Don’t get too excited about this first occurrence of positive net energy from fusion, though. In fact, the energy to run this experiment and to power the lasers, with only 1% of the laser power converted to laser light, is hundreds or thousands of times larger than the amount of fusion energy produced. It required a facility the size of three football fields to produce enough energy to power a small space heater for about half an hour. When I studied physics in college in the 1970s, fusion was still a couple of decades away, and still is today, if not longer. 

Perhaps fusion can be part of the energy mix someday far off in the future, but it won’t be our redemption. It won’t outcompete other far cheaper alternatives, but it is nice to dream. It is also the type of innovation that attracts private capital because it yields the scale economies they need to create the monopolies they desire. But, even so, the investment cost scale is so large and the production costs likely large as well that, as thrilled as I am about fusion as a physicist, it is not a game changer for economists. Research on, as spinoffs will arise, but China has the right idea. It is better to corner the market on development than on research. 

One might argue that it is unfair for China to simply take, and some argue even steal, the intellectual property developed in the United States. Perhaps. But, when has there ever been a value in science that the best science ought to be bottled up by the highest bidder? I am not defending China’s practices, but the spreading of innovation is inevitable, especially in this day and age. But nor is China a research sluff. It is doing some of the best basic research in top flight schools there, and many Chinese nationals are also leading incredibly creative research projects at our U.S. universities too. Perhaps they will someday return to Mainland China with these experiences and intellectual capital. That transfer of ideas is something from which we’ve always extracted great pride, at least until now. 

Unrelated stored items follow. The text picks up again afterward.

YbYO2F2 [P-1], O vacancy, in the growth that favours it most | ML-r²SCAN with HSE06 band edges (remark: further charges may be stable) | formation energy for E_F in the middle of the band gap: -0.44 eV
Mo2Te3Se [Pm], V_{Se}^0, Se-rich growth conditions | ML-r²SCAN+rVV10 | formation energy E_f: 3.16 eV
AuPt3 [Pm-3m] | ML-PBEsol + SOC | bulk resistivity at room temperature: 12.5 μΩ-cm
C16H22Ce2O14P4 [P-1] | ML-r²SCAN+rVV10 | shear modulus μ: 14.4 GPa
RaGaSiH [P3m1] | ML-r²SCAN+rVV10 | electron effective mass: 0.228 m_0
Y2ZnIn2 [I-42m] | ML-DFT-r2SCAN | K_0: 64 GPa
VCr2Na3O6 [C2/m] | ML-r²SCAN+U and HSE06 | static relative permittivity: 9.6
MgSi2GeTeSe6(10-1) surface [C2] | ML-DFT-r2SCAN | specific surface energy: 0.43 J/m^2
Au10Rh10NiCrMg2 [P4/mmm] | ML-DFT-r2SCAN | E_form: -0.11 eV per atom
Rh6LaBa2 [I-4m2] | ML-DFT-r2SCAN | K_0: 102 GPa
TlMn2Se3 [P-3m1] | ML-DFT-r2SCAN | predicted band gap: 0.00 eV
Nd4FeOSe6 [Pbcn] | ML-r²SCAN and HSE06 | static relative permittivity: 21.3
YSc2Mg6 [I-42d] | ML-DFT-r2SCAN | free-carrier plasma frequency: 2.93 eV
cubic ZrN(100) on β-In2S3(001) | ML-r²SCAN+rVV10 (remark: this method failed a lab check) | work per unit area to separate the interface into two free surfaces: 1.46 J/m^2
non-crystalline Y<sub>0.94</sub>Si<sub>0.06</sub>O<sub>1.27</sub>N<sub>0.17</sub> | ML-r²SCAN+rVV10 (remark: a learned potential made the glass) | density: 4.98 g/cc
Zn10Al4Tm5(100) surface [P4/mbm] | ML-DFT-r2SCAN | WF: 3.98 eV
germanium titanium oxynitride glass (Ge0.75Ti0.25O1.381N0.413) | ML-DFT-r2SCAN (remark: a learned potential made the glass) | energy of formation per atom: -1.92 eV per atom
GaPdCoFe(110) surface [F-43m] | ML-RPBE | E_ads(Cl) from RPBE: -1.04 eV
Ta0.67Sn0.23Zn0.1O2.23 glass | ML-r²SCAN+rVV10 (remark: a learned potential made the glass) | tensile modulus: 101 GPa
V3BaNS4 [Pm] | ML-r²SCAN, quasi-harmonic to first order | α_V/3 at 300 K (r2SCAN): 10.8 ppm/K
amorphous Si55Al36Mg9 oxide | ML-r²SCAN+rVV10 (remark: a learned potential made the glass) | density: 2.56 g/cc
Al0.5Ga0.5As/Al0.875Ga0.125As heterojunction, pseudomorphic on InP(001) | ML-HSE06 + SOC (remark: this method failed a lab check) | valence band offset of Al0.5Ga0.5As with respect to Al0.875Ga0.125As: 0.22 eV
PuNaS4 [P2_1/c] | ML-DFT-r2SCAN | E_form: -1.30 eV per atom
Sc2MnS4 [C2/m], F_{S}, defect formation energy minimized over growth conditions | ML-r²SCAN+rVV10 with HSE06 band edges (remark: further charges may be stable) | formation energy for E_F in the middle of the band gap: 0.56 eV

Approximate values from a learned model for real and hypothetical materials.

formula	space group	functional	estimated Eg [eV]
AlFe2MnY4O12	P63/mmc	ML-r2SCAN	0.71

Now, I don’t advocate throwing the baby out with the bathwater. The free market system has some incredible efficiencies. The problems I’ve described can be solved. But, nor do I want our bureaucrats picking winners and losers. That would be a recipe for corruption and even more dysfunctional political lobbying. What the U.S. and many western nations can do, though, is incentivize the private sector to solve the three problems I described above, and sponsor more demonstration projects that can reduce the uncertainties inherent in new product development.

By better aligning returns and risk for socially beneficial projects, this Achilles heel of private investment can at least be partially corrected. Harder to correct is the need to spread the advantages of innovations across the greatest number of residents who could benefit. That goes against the goal of innovators to monopolize and hence better capitalize on their ideas. That is the tough nut to crack.